I am trying to read in a large file in consecutive blocks of 10000 lines. This is because the file is too large to read in at once. The "skip" field of read.csv comes in
handy to accomplish this task ( see below). However I noticed that the program starts slowing down towards the end of the file ( for large values of i). I suspect this is because each call to read.csv(file,skip=nskip,nrows=block) always starts reading the file from the beginning until the required starting line "skip" is reached. This becomes increasingly time-consuming as i increases. Question: Is there a way to continue reading a file starting from the last location that was reached in the previous block?

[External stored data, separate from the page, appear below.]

Calculated properties

| formula | space group | system | theory | remark | result |
|---|---|---|---|---|---|
| GaAlAsSb | R3m, No. 160 | - | PBE+D4 | doubtful | C$_{44}$ 30.37 GPa; ν$_H$ 0.269; empirically predicted hardness H$_V$ 4.846 GPa; polycrystalline P-wave velocity 4.660 km s⁻¹; polycrystalline shear wave velocity 2.621 km s⁻¹; θ$_D$^el 292.8 K |
| InAl2Sb3 | P3m1 | - | GGA-PBEsol | - | computed energy band gap 0.65 eV |
| AlBN$_2$ | P3m1, No. 156 | pressure: 4 GPa | DFT-LDA | without LO-TO splitting | top zone-centre optical mode 1049 cm^-1 |
| SrGa$_2$Al$_2$ | Imm2, No. 44 | - | GGA-PBE | - | E$_f$ -0.33 eV/atom |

## YSeO3F [P21/m], +1.5% uniaxial strain along [100]
r2SCAN meta-GGA results
E_strained − E_unstrained: 1.671 meV/atom
uniaxial stress (+ tensile, − compressive): 2.119 GPa

## alpha-calcium fluoride
AFQMC results
B_0: 87 GPa
lab value: bulk modulus 86.3 GPa (isothermal)

## Mo4TaNb [Cmm2]
r2SCAN+D3(BJ)-ATM+SOC results
D(E) averaged from about 0.2 eV below to about 0.2 eV above E_F: 0.513 states/eV per atom

## Y3LaSb2Se2 [Pm], biaxial ε_∥ = -1.5%, (100) plane
r2SCAN meta-GGA results
D(E) averaged from about 0.2 eV below to about 0.2 eV above E_F: 0.397 states/eV per atom
E_strained − E_unstrained: 4.092 meV/atom
average in-plane stress (σ_xx + σ_yy)/2 (tensile > 0): -1.571 GPa

## NbTiZrN3 [I4mm]
HSE12s results
cell volume per atom: 10.6 Å^3/atom

## La2Zn3Ge [Pmm2]
SOGGA11 results
cell volume per atom: 24.6 Å^3/atom

## PtLaGe2Si [I4mm]
r2SCAN meta-GGA results
D(E) averaged from about 0.2 eV below to about 0.2 eV above E_F: 0.249 states/eV per atom

## Sn2TiSe6 [C2/m]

    numberOfBlocksInFile<-800
    block<-10000
for ( i in 1:(n-1))
{

            print(i)
    nskip<-i*block

    out<-read.csv(file,skip=nskip,nrows=block)
    colnames(out)<-names

            .....
            print("keep going")

    }

many thanks (:-
user3072048
  • 229
  • 1
  • 8
  • 2
    Have you seen [this post](http://stackoverflow.com/questions/9352887/strategies-for-reading-in-csv-files-in-pieces), or [this post](http://stackoverflow.com/questions/1727772/quickly-reading-very-large-tables-as-dataframes-in-r)? – Blue Magister Dec 05 '13 at 21:23
  • 1
    Connections can behave that way but read.csv and even read.table and scan will close their connection when terminating. I found this comment in ?seek's help page interesting: "Use of seek on Windows is discouraged. We have found so many errors in the Windows implementation of file positioning that users are advised to use it only at their own risk, and asked not to waste the R developers' time with bug reports on Windows' deficiencies." – IRTFM Dec 05 '13 at 21:44
  • @DWin `read.csv` only closes connections it opens, so open it first as illustrated [here](http://stackoverflow.com/questions/18564689/rloops-to-process-large-datasetgbs-in-chunks/18566079). – Martin Morgan Dec 05 '13 at 21:55
  • Sorry. I couldn't get successive reads to work in hte manner you illustrated. After one read the connection was reported to be 'invalid'. – IRTFM Dec 05 '13 at 22:05

2 Answers2

1

One way is to use readLines with a file connection. For example, you could do something like this:

temp.fpath <- tempfile() # create a temp file for this demo
d <- data.frame(a=letters[1:10], b=1:10) # sample data, 10 rows. we'll read 5 at a time
write.csv(d, temp.fpath, row.names=FALSE) # write the sample data
f.cnxn <- file(temp.fpath, 'r') # open a new connection

fields <- readLines(f.cnxn, n=1) # read the header, which we'll reuse for each block
block.size <- 5

repeat { # keep reading and printing 5 row chunks until you reach the end of the cnxn.
    block.text <- readLines(f.cnxn, n=5) # read chunk
    if (length(block.text) == 0) # if there's nothing left, leave the loop
        break

    block <- read.csv(text=c(fields, block.text)) # process chunk with
    print(block)
}

close(f.cnxn)
file.remove(temp.fpath)
Matthew Plourde
  • 41,229
  • 5
  • 88
  • 109
0

Another option is to use fread from read.table package.

N <- 1e6   ##  1 second to read 1e6 rows/10cols
skip <- N
DT <- fread("test.csv",nrows=N)
repeat {
  if (nrow(DT) < N) break
  DT <- fread("test.csv",nrows=N,skip=skip)
  ## here use DT for your process
  skip <- skip + N
}
agstudy
  • 113,354
  • 16
  • 180
  • 244